Oh, just re-read your post, is this an automatic system to guide human operators? If so, could you just condense everything mentioned in this thread into a few bullet point tips that are automatically filtered based on the situation, then shown to the operator during seat selection? You could also combine it with some UI tricks like automatically grouping the seats to "fit" any selected open block, colour coding seats based on seating efficiency, stuff like that. That way you can keep the "human factor" involved while avoiding mistakes. Not sure that I understand what these rules are for, though.

 

[jamienz]

Oh, just re-read your post, is this an automatic system to guide human operators? If so, could you just condense everything mentioned in this thread into a few bullet point tips that are automatically filtered based on the situation, then shown to the operator during seat selection? You could also combine it with some UI tricks like automatically grouping the seats to "fit" any selected open block, colour coding seats based on seating efficiency, stuff like that. That way you can keep the "human factor" involved while avoiding mistakes. Not sure that I understand what these rules are for, though.

Thanks for the suggestions!

The application is designed to run stand-alone on our patron front-end (it picks the seats according to the patrons requested tier, etc), but does run in an 'assistance' mode for our operator back-end. On the back-end, the system will 'suggest' the best seats available and also highlight seats dependant on their rank so the operator can make their final decision.

At the end of the day, the implementation of this is to increase efficiency when assigning seats - as opposed to trawling through manual seat charts, etc. There will always be human oversight to steer the algorithm in the right way (for example, adjusting ranks if the map is getting messy or assigning different seats if the application has messed up) but it's to add a little automation to it all.

Jam.

 

[Cashwalker]

A suggestion, on our ticket reservation page, I let the patron choose general seating preferences, such as in the middle, to either side, on an aisle, near the front, near the back, etc. It's just a form input through sendmail, we still have a human setting up the seating charts...

 

[museav]

Many years ago, literally back in the days of terminals, VAX and PDP mainframes and tractor feed printers, I was a 'guinea pig' for a proposed Systems Engineering curriculum that focused on areas such an applying optimization to real world problems (routing snow plows and the truck that paint the lines on the streets in the most efficient and effective manner were two projects that sprang out of that early work). The general process was to break the problem down into a series of equations that could then be simultaneously solved, using some newfangled parallel processing technology to speed it up, to optimize various selected factors. The determination of all of the relevant equations and any related weighting factors was the challenge then and seems to be the aspect you are addressing.

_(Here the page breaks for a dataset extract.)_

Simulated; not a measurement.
{"material": "Im-3m W(111) on P-3m1 Pd₃P₂S₈(0001)", "family": "metals on semiconductors and insulators", "design": {"substrate": "Pd3P2S8", "film": "W", "fit": 1}, "method": "One abrupt interface between two stoichiometric slabs in vacuum, at 0 K, with the film strained to the substrate. Indices are on the axes of each space group's standard setting. Each crystal was relaxed beforehand in r²SCAN+rVV10 in VASP. The learned potential PET-MAD ranked its faces and endings, and with D3 chose the arrangement, and but for magnetic metals and some other magnets set the film's thinning and inner displacements and each slab's far face, which DFT holds as they are. r²SCAN+rVV10 in our DFT code (PAW, 480 eV, dipole correction) relaxed up to 6 Å on each side of the interface, and the same atoms of each slab alone, for up to three pairs of endings. The values are those of the pair with the highest work of separation less the cost of its two cuts, which is the potential's less what the bare slabs gain in DFT. Band edges are those of the unstrained bulk crystals in HSE06, plus any spin–orbit shift from r²SCAN in VASP, lined up by the atoms' potentials in each slab's middle, and followed to the interface along any field there.", "check_against_measurements": {"summary": "The barriers were compared with published measurements on 249 pairs, whatever face was measured and with a pair's two barriers related by its measured gap, and were 0.45 eV off for electrons and 0.53 for holes (root mean square), with the largest misses on wide gaps. Their differences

You want to include some simple yes/no differentiators such as whether they will accept 'widowed' seats or consider a different pricing tier if it meant being able to get more of what they want. But there may still be subjective aspects that simply cannot be calculated and would have to be defined, for example I have certain seats I prefer at one local theatre because you generally get the best sound there, something that due to both being subjective and a personal preference may not be easy to include in any predictive model. Unless you somehow can include factors for sightlines, ease of access, audio quality, adjacency to restrooms/beverages, relation to exits, etc.